Back in September, two of us from the group were fortunate enough to attend the first Jehol-Wealden International Conference held at the National Oceanography Centre in Southampton. This was a two day event comprising of a day of talks and posters followed by a day of field visits on the Isle of Wight to a few of the better known fossil localities.
For a more comprehensive report on the meeting please check out Stu Pond’s blog, Paleo Illustrata, and see just how much there that was going on. We were delighted to see so many familiar faces and I was glad to make some new friends as well.
We were very lucky that our day on the Isle of Wight was largely dry and the temperature was pleasant although, by the end of the day, some low cloud and a thickening sea mist made it quite murky. We visited Yaverland and Hanover Point and most people found a few bits of pieces, mostly rolled bone, although a couple of us managed to eke out a couple of lepidotid teeth. We were also very lucky that we got to see a large quantity of dinosaur footprints in situ and some of these were large and very impressive indeed – Martin Lockley commented that they were amongst the biggest he had ever seen.
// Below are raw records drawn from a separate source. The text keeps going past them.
Surrogate-model predictions

Task: estimate the ML-estimated r²SCAN+rVV10 result for TiGa3(101)/Cu2HgSiS4(010) (remark: this method failed a lab check: work of separation).
Answer: ideal work of separation (W_sep) 1.1 J m-2

Task: estimate the ML-estimated r²SCAN+rVV10 result for Mo5Si3(100)/Sr2Si(100) (remark: this method failed a lab check: work of separation).
Answer: ideal work of separation (W_sep) 2.08 J m-2

Q: What does ML-estimated r²SCAN+rVV10 give for F-43m CuI(100) on Fm-3m SrSe(100)?
A: The ideal work of separation (W_sep) is 0.54 J m-2.

Task: estimate the ML-estimated r²SCAN+rVV10 result for Hf2Ge(101)/Pt(111).
Answer: ideal work of separation (W_sep) 5.17 J m-2

Task: estimate the ML-estimated r²SCAN+rVV10 result for cubic TaN(100)/HgPo(100).
Answer: ideal work of separation (W_sep) 2 J m-2

Task: estimate the ML-estimated r²SCAN+rVV10 result for the Ce(001)/Sr-ended orthorhombic perovskite-structured SrHfO3(101) interface (remark: this method failed a lab check: a work of adhesion's change between two substrates).
Answer: separation work 1.27 J m-2

Q: What does ML-estimated r²SCAN+rVV10 give for Cmcm V2B3(010) on Fm-3m Ag(111)?
A: The ideal work of separation (W_sep) is 2.85 J m-2.

Q: What does ML-estimated r²SCAN+rVV10 give for Pd(110)/AlTi4N3(0001)?
A: The ideal work of separation (W_sep) is 5.3 J m-2.

Task: estimate the ML-estimated r²SCAN+rVV10 result for cubic La(100)/Mo2B(001).
Answer: ideal work of separation (W_sep) 3.03 J m-2

Q: What does ML-estimated r²SCAN+rVV10 give for Fm-3m Cu(100) on Pm-3m HoHg(111)?
A: The ideal work of separation (W_sep) is 2.63 J m-2.

Task: estimate the ML-estimated r²SCAN+rVV10 result for Ag(100)/Sc2Si2O7(010) (remark: this method failed a lab check: work of separation).
Answer: ideal work of separation (W_sep) 0.77 J m-2

Task: estimate the ML-estimated r²SCAN+rVV10 result for P63/mmc Na3Sb(0001) on P-3c1 Mg4Nb2O9(0001).
Answer: ideal work of separation (W_sep) 1.47 J m-2

Q: What does ML-estimated r²SCAN+rVV10 give for Si(110)/CuGaTe2(110)?
A: The ideal work of separation (W_sep) is 1.24 J m-2.

Q: What does ML-estimated r²SCAN+rVV10 give for TiAl3(101)/RuTe2(100) (remark: this method failed a lab check: work of separation)?
A: The ideal work of separation (W_sep) is 2.25 J m-2.

Q: What does ML-estimated r²SCAN+rVV10 give for YCu5(10-10)/YNi2(100)?
A: The ideal work of separation (W_sep) is 3 J m-2.

Task: estimate the ML-estimated r²SCAN+rVV10 result for Li2PdO2(011)/RbN3(101).
Answer: ideal work of separation (W_sep) 0.41 J m-2

Q: What does ML-estimated r²SCAN+rVV10 give for SrAg5(10-10)/CuBS2(101) (remark: this method failed a lab check: work of separation)?
A: The ideal work of separation (W_sep) is 1.74 J m-2.

Task: estimate the ML-estimated r²SCAN+rVV10 result for Li(110)/ZnSnO3(11-20) (remark: this method failed a lab check: work of separation).
Answer: ideal work of separation (W_sep) 3.04 J m-2

Task: estimate the ML-estimated r²SCAN+rVV10 result for FePt(001)/SrAgP(10-10) (remark: this method failed a lab check: work of separation).
Answer: ideal work of separation (W_sep) 2.3 J m-2

Q: What does ML-estimated r²SCAN+rVV10 give for R-3m RbTmO2(10-14) on P63/mmc MoSe2(0001)?
A: The ideal work of separation (W_sep) is 0.39 J m-2.

Task: estimate the ML-estimated r²SCAN+rVV10 result for V2AlC(0001)/Ag3PS4(010) (remark: this method failed a lab check: work of separation).
Answer: ideal work of separation (W_sep) 2.93 J m-2

Q: What does ML-estimated r²SCAN+rVV10 give for Pb(111)/V3Sn(111)?
A: The ideal work of separation (W_sep) is 2.28 J m-2.

Q: What does ML-estimated r²SCAN+rVV10 give for C2/m Ni3Sn4(001) on Pm-3m Ni3Si(111)?
A: The ideal work of separation (W_sep) is 2.9 J m-2.

Q: What does ML-estimated r²SCAN+rVV10 give for TaIr3(100)/KZnF3(110) (remark: this method failed a lab check: work of separation)?
A: The ideal work of separation (W_sep) is 1.86 J m-2.

Q: What does ML-estimated r²SCAN+rVV10 give for Zr3Te(110)/LaLuO3(100) (remark: this method failed a lab check: work of separation)?
A: The ideal work of separation (W_sep) is 2.07 J m-2.

Task: estimate the ML-estimated r²SCAN+rVV10 result for Ni2Ge(001)/Cu(100).
Answer: ideal work of separation (W_sep) 3.7 J m-2

Q: What does ML-estimated r²SCAN+rVV10 give for Pm-3m LuPd(111) on P63/mmc ScTe(10-10)?
A: The ideal work of separation (W_sep) is 1.08 J m-2.

Task: estimate the ML-estimated r²SCAN+rVV10 result for LaZn(110)/PbClF(001) (remark: this method failed a lab check: work of separation).
Answer: ideal work of separation (W_sep) 0.92 J m-2

Q: What does ML-estimated r²SCAN+rVV10 give for SrNb4O6(001)/MgI2(01-11) (remark: this method failed a lab check: work of separation)?
A: The ideal work of separation (W_sep) is 0.86 J m-2.

Q: What does ML-estimated r²SCAN+rVV10 give for MgCu2(110)/Mo3Al2C(110)?
A: The ideal work of separation (W_sep) is 3.68 J m-2.

Q: What does ML-estimated r²SCAN+rVV10 give for F-43m Li2AgSb(110) on Fm-3m PbTe(110)?
A: The ideal work of separation (W_sep) is 0.98 J m-2.

Task: estimate the ML-estimated r²SCAN+rVV10 result for Mo3B2(201)/Rb2P3(111) (remark: this method failed a lab check: work of separation).
Answer: ideal work of separation (W_sep) 1.35 J m-2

However, the highlight, for me, was our visit to the Dinosaur Isle Museum on Culver Parade right near Yaverland. We were warmly welcomed by the staff and after a drink and a welcome speech by Steve Hutt we were able to check out all the exhibits on display – and very impressive some of them were too.
There were also some local collectors on site who were there to display some of their most recent finds - a couple of elements on display had only been found on that very morning. Chief amongst these was a superb ankylosaur specimen of which one of the spikes on display was very impressive indeed.
But the real stand out fossils on display were new specimens of what would appear to be Baryonyx sp. Stu Pond has already published one image over on his blog and I am delighted to share more images with you now. This must be the first decent UK skull material (that I am aware of) of a baryonychine since the original discovery of Baryonyx on the UK mainland back in 1983.
This appears to be a truly significant discovery since there are the remains of two individuals coming out of the quarry which is currently (and understandably) a secret location. The collector in question, who will remain nameless for obvious reasons, is currently preparing a lot of the material right now and he is genuinely hopeful (and very excited!) and believes that there is much more material from these two individuals to come to light.
I have been very fortunate to be able to observe the original material from the type specimen and I have to say, from my limited time with the new specimens, that they appear to be almost identical in many aspects to Baryonyx although, naturally, this would need to be quantified when the specimens are researched after preparation.
Either way, this is an extremely significant find and I look forward to more news of these specimens as they come to light. Overall the conference was very well received by those who were in attendance and there were already tentative whispers suggesting that this may become an on-going fixture – perhaps taking place every other year. But for now I suggest we let the organisers, particularly the industrious Gareth Dyke, a moment to reflect on a job well done and say how much we all enjoyed it.